What the task asks: Print the whole listing below again, exactly as given.

Start of Extracted records

Relaxed structures: MgCu3Zn2

The outermost plane of Cu on both faces of a (10-10) film of MgCu3Zn2 was replaced by Ni, Ag or Pt. The film has 36 atoms in its cell. They relaxed, at the in-plane lattice that an earlier step gave it.

A (10-10) film of MgCu3Zn2, about 11 Å thick, relaxed in PBEsol:
36
Lattice="4.1427 0 0 0 10.852 0 0 0 22.5737" pbc="T T F"
Cu 0 1.482 6.593
Cu 0 3.944 6.593
Zn 0 6.368 6.571
Zn 0 9.91 6.571
Mg 2.071 8.139 7.561
Cu 2.071 0.013 7.701
Mg 2.071 2.713 7.657
Cu 2.071 5.413 7.701
Zn 0 0.986 8.932
Zn 0 4.44 8.932
Cu 0 6.923 8.905
Cu 0 9.355 8.905
Cu 2.071 1.446 10.104
Cu 2.071 3.98 10.104
Zn 2.071 6.467 10.073
Zn 2.071 9.811 10.073
Cu 0 0 11.287
Mg 0 2.713 11.266
Cu 0 5.426 11.287
Mg 0 8.139 11.308
Zn 2.071 1.041 12.501
Zn 2.071 4.385 12.501
Cu 2.071 6.872 12.469
Cu 2.071 9.406 12.469
Zn 0 6.412 13.642
Zn 0 9.866 13.642
Cu 0 1.497 13.668
Cu 0 3.929 13.668
Cu 2.071 5.439 14.873
Mg 2.071 8.139 14.917
Cu 2.071 10.839 14.873
Mg 2.071 2.713 15.012
Zn 0 0.942 16.003
Zn 0 4.484 16.003
Cu 0 6.908 15.981
Cu 0 9.37 15.981

A (10-10) film of MgCu3Zn2, about 11 Å thick, with Ni for the outermost Cu, relaxed in PBEsol:
36
Lattice="4.1427 0 0 0 10.852 0 0 0 22.4336" pbc="T T F"
Zn 0 6.245 6.414
Zn 0 10.033 6.414
Ni 0 1.525 6.649
Ni 0 3.901 6.649
Mg 2.071 8.139 7.437
Cu 2.071 0.061 7.598
Cu 2.071 5.365 7.598
Mg 2.071 2.713 7.651
Cu 0 6.895 8.725
Cu 0 9.383 8.725
Zn 0 1.046 8.911
Zn 0 4.38 8.911
Zn 2.071 6.437 9.917
Zn 2.071 9.841 9.917
Cu 2.071 1.448 10.135
Cu 2.071 3.978 10.135
Mg 0 8.139 11.127
Cu 0 0 11.217
Cu 0 5.426 11.217
Mg 0 2.713 11.307
Cu 2.071 6.874 12.298
Cu 2.071 9.404 12.298
Zn 2.071 1.011 12.517
Zn 2.071 4.415 12.517
Zn 0 6.472 13.523
Zn 0 9.806 13.523
Cu 0 1.469 13.709
Cu 0 3.957 13.709
Cu 2.071 5.487 14.836
Mg 2.071 8.139 14.782
Cu 2.071 10.791 14.836
Mg 2.071 2.713 14.996
Ni 0 6.951 15.785
Ni 0 9.327 15.785
Zn 0 0.819 16.019
Zn 0 4.607 16.019

A (10-10) film of MgCu3Zn2, about 11 Å thick, with Ag for the outermost Cu, relaxed in PBEsol:
36
Lattice="4.1427 0 0 0 10.852 0 0 0 22.4336" pbc="T T F"
Ag 0 1.295 6.256
Ag 0 4.131 6.256
Zn 0 6.73 6.47
Zn 0 9.548 6.47
Mg 2.071 2.713 7.497
Cu 2.071 5.488 7.673
Mg 2.071 8.139 7.682
Cu 2.071 10.79 7.673
Zn 0 1.012 8.805
Zn 0 4.414 8.805
Cu 0 6.879 8.904
Cu 0 9.399 8.904
Cu 2.071 1.46 9.958
Cu 2.071 3.966 9.958
Zn 2.071 6.449 10.082
Zn 2.071 9.829 10.082
Cu 0 0 11.217
Mg 0 2.713 11.157
Cu 0 5.426 11.217
Mg 0 8.139 11.277
Zn 2.071 1.023 12.352
Zn 2.071 4.403 12.352
Cu 2.071 6.886 12.475
Cu 2.071 9.392 12.475
Cu 0 1.453 13.529
Cu 0 3.973 13.529
Zn 0 6.438 13.629
Zn 0 9.84 13.629
Cu 2.071 0.062 14.761
Mg 2.071 2.713 14.752
Cu 2.071 5.364 14.761
Mg 2.071 8.139 14.937
Zn 0 1.304 15.963
Zn 0 4.122 15.963
Ag 0 6.721 16.178
Ag 0 9.557 16.178

A (10-10) film of MgCu3Zn2, about 11 Å thick, with Pt for the outermost Cu, relaxed in PBEsol:
36
Lattice="4.1427 0 0 0 10.852 0 0 0 22.4336" pbc="T T F"
Zn 0 6.53 6.289
Zn 0 9.748 6.289
Pt 0 1.38 6.535
Pt 0 4.046 6.535
Cu 2.071 5.457 7.542
Mg 2.071 8.139 7.488
Cu 2.071 10.821 7.542
Mg 2.071 2.713 7.572
Cu 0 6.864 8.699
Cu 0 9.414 8.699
Zn 0 1.05 8.954
Zn 0 4.376 8.954
Zn 2.071 6.398 9.899
Zn 2.071 9.88 9.899
Cu 2.071 1.479 10.163
Cu 2.071 3.947 10.163
Mg 0 8.139 11.071
Cu 0 0 11.217
Cu 0 5.426 11.217
Mg 0 2.713 11.362
Cu 2.071 6.905 12.27
Cu 2.071 9.373 12.27
Zn 2.071 0.972 12.535
Zn 2.071 4.454 12.535
Zn 0 6.476 13.48
Zn 0 9.802 13.48
Cu 0 1.438 13.735
Cu 0 3.988 13.735
Cu 2.071 0.031 14.892
Mg 2.071 2.713 14.945
Cu 2.071 5.395 14.892
Mg 2.071 8.139 14.862
Pt 0 6.806 15.898
Pt 0 9.472 15.898
Zn 0 1.104 16.145
Zn 0 4.322 16.145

End of Extracted records

Completed task:
Relaxed structures: MgCu3Zn2

The outermost plane of Cu on both faces of a (10-10) film of MgCu3Zn2 was replaced by Ni, Ag or Pt. The film has 36 atoms in its cell. They relaxed, at the in-plane lattice that an earlier step gave it.

A (10-10) film of MgCu3Zn2, about 11 Å thick, relaxed in PBEsol:
36
Lattice="4.1427 0 0 0 10.852 0 0 0 22.5737" pbc="T T F"
Cu 0 1.482 6.593
Cu 0 3.944 6.593
Zn 0 6.368 6.571
Zn 0 9.91 6.571
Mg 2.071 8.139 7.561
Cu 2.071 0.013 7.701
Mg 2.071 2.713 7.657
Cu 2.071 5.413 7.701
Zn 0 0.986 8.932
Zn 0 4.44 8.932
Cu 0 6.923 8.905
Cu 0 9.355 8.905
Cu 2.071 1.446 10.104
Cu 2.071 3.98 10.104
Zn 2.071 6.467 10.073
Zn 2.071 9.811 10.073
Cu 0 0 11.287
Mg 0 2.713 11.266
Cu 0 5.426 11.287
Mg 0 8.139 11.308
Zn 2.071 1.041 12.501
Zn 2.071 4.385 12.501
Cu 2.071 6.872 12.469
Cu 2.071 9.406 12.469
Zn 0 6.412 13.642
Zn 0 9.866 13.642
Cu 0 1.497 13.668
Cu 0 3.929 13.668
Cu 2.071 5.439 14.873
Mg 2.071 8.139 14.917
Cu 2.071 10.839 14.873
Mg 2.071 2.713 15.012
Zn 0 0.942 16.003
Zn 0 4.484 16.003
Cu 0 6.908 15.981
Cu 0 9.37 15.981

A (10-10) film of MgCu3Zn2, about 11 Å thick, with Ni for the outermost Cu, relaxed in PBEsol:
36
Lattice="4.1427 0 0 0 10.852 0 0 0 22.4336" pbc="T T F"
Zn 0 6.245 6.414
Zn 0 10.033 6.414
Ni 0 1.525 6.649
Ni 0 3.901 6.649
Mg 2.071 8.139 7.437
Cu 2.071 0.061 7.598
Cu 2.071 5.365 7.598
Mg 2.071 2.713 7.651
Cu 0 6.895 8.725
Cu 0 9.383 8.725
Zn 0 1.046 8.911
Zn 0 4.38 8.911
Zn 2.071 6.437 9.917
Zn 2.071 9.841 9.917
Cu 2.071 1.448 10.135
Cu 2.071 3.978 10.135
Mg 0 8.139 11.127
Cu 0 0 11.217
Cu 0 5.426 11.217
Mg 0 2.713 11.307
Cu 2.071 6.874 12.298
Cu 2.071 9.404 12.298
Zn 2.071 1.011 12.517
Zn 2.071 4.415 12.517
Zn 0 6.472 13.523
Zn 0 9.806 13.523
Cu 0 1.469 13.709
Cu 0 3.957 13.709
Cu 2.071 5.487 14.836
Mg 2.071 8.139 14.782
Cu 2.071 10.791 14.836
Mg 2.071 2.713 14.996
Ni 0 6.951 15.785
Ni 0 9.327 15.785
Zn 0 0.819 16.019
Zn 0 4.607 16.019

A (10-10) film of MgCu3Zn2, about 11 Å thick, with Ag for the outermost Cu, relaxed in PBEsol:
36
Lattice="4.1427 0 0 0 10.852 0 0 0 22.4336" pbc="T T F"
Ag 0 1.295 6.256
Ag 0 4.131 6.256
Zn 0 6.73 6.47
Zn 0 9.548 6.47
Mg 2.071 2.713 7.497
Cu 2.071 5.488 7.673
Mg 2.071 8.139 7.682
Cu 2.071 10.79 7.673
Zn 0 1.012 8.805
Zn 0 4.414 8.805
Cu 0 6.879 8.904
Cu 0 9.399 8.904
Cu 2.071 1.46 9.958
Cu 2.071 3.966 9.958
Zn 2.071 6.449 10.082
Zn 2.071 9.829 10.082
Cu 0 0 11.217
Mg 0 2.713 11.157
Cu 0 5.426 11.217
Mg 0 8.139 11.277
Zn 2.071 1.023 12.352
Zn 2.071 4.403 12.352
Cu 2.071 6.886 12.475
Cu 2.071 9.392 12.475
Cu 0 1.453 13.529
Cu 0 3.973 13.529
Zn 0 6.438 13.629
Zn 0 9.84 13.629
Cu 2.071 0.062 14.761
Mg 2.071 2.713 14.752
Cu 2.071 5.364 14.761
Mg 2.071 8.139 14.937
Zn 0 1.304 15.963
Zn 0 4.122 15.963
Ag 0 6.721 16.178
Ag 0 9.557 16.178

A (10-10) film of MgCu3Zn2, about 11 Å thick, with Pt for the outermost Cu, relaxed in PBEsol:
36
Lattice="4.1427 0 0 0 10.852 0 0 0 22.4336" pbc="T T F"
Zn 0 6.53 6.289
Zn 0 9.748 6.289
Pt 0 1.38 6.535
Pt 0 4.046 6.535
Cu 2.071 5.457 7.542
Mg 2.071 8.139 7.488
Cu 2.071 10.821 7.542
Mg 2.071 2.713 7.572
Cu 0 6.864 8.699
Cu 0 9.414 8.699
Zn 0 1.05 8.954
Zn 0 4.376 8.954
Zn 2.071 6.398 9.899
Zn 2.071 9.88 9.899
Cu 2.071 1.479 10.163
Cu 2.071 3.947 10.163
Mg 0 8.139 11.071
Cu 0 0 11.217
Cu 0 5.426 11.217
Mg 0 2.713 11.362
Cu 2.071 6.905 12.27
Cu 2.071 9.373 12.27
Zn 2.071 0.972 12.535
Zn 2.071 4.454 12.535
Zn 0 6.476 13.48
Zn 0 9.802 13.48
Cu 0 1.438 13.735
Cu 0 3.988 13.735
Cu 2.071 0.031 14.892
Mg 2.071 2.713 14.945
Cu 2.071 5.395 14.892
Mg 2.071 8.139 14.862
Pt 0 6.806 15.898
Pt 0 9.472 15.898
Zn 0 1.104 16.145
Zn 0 4.322 16.145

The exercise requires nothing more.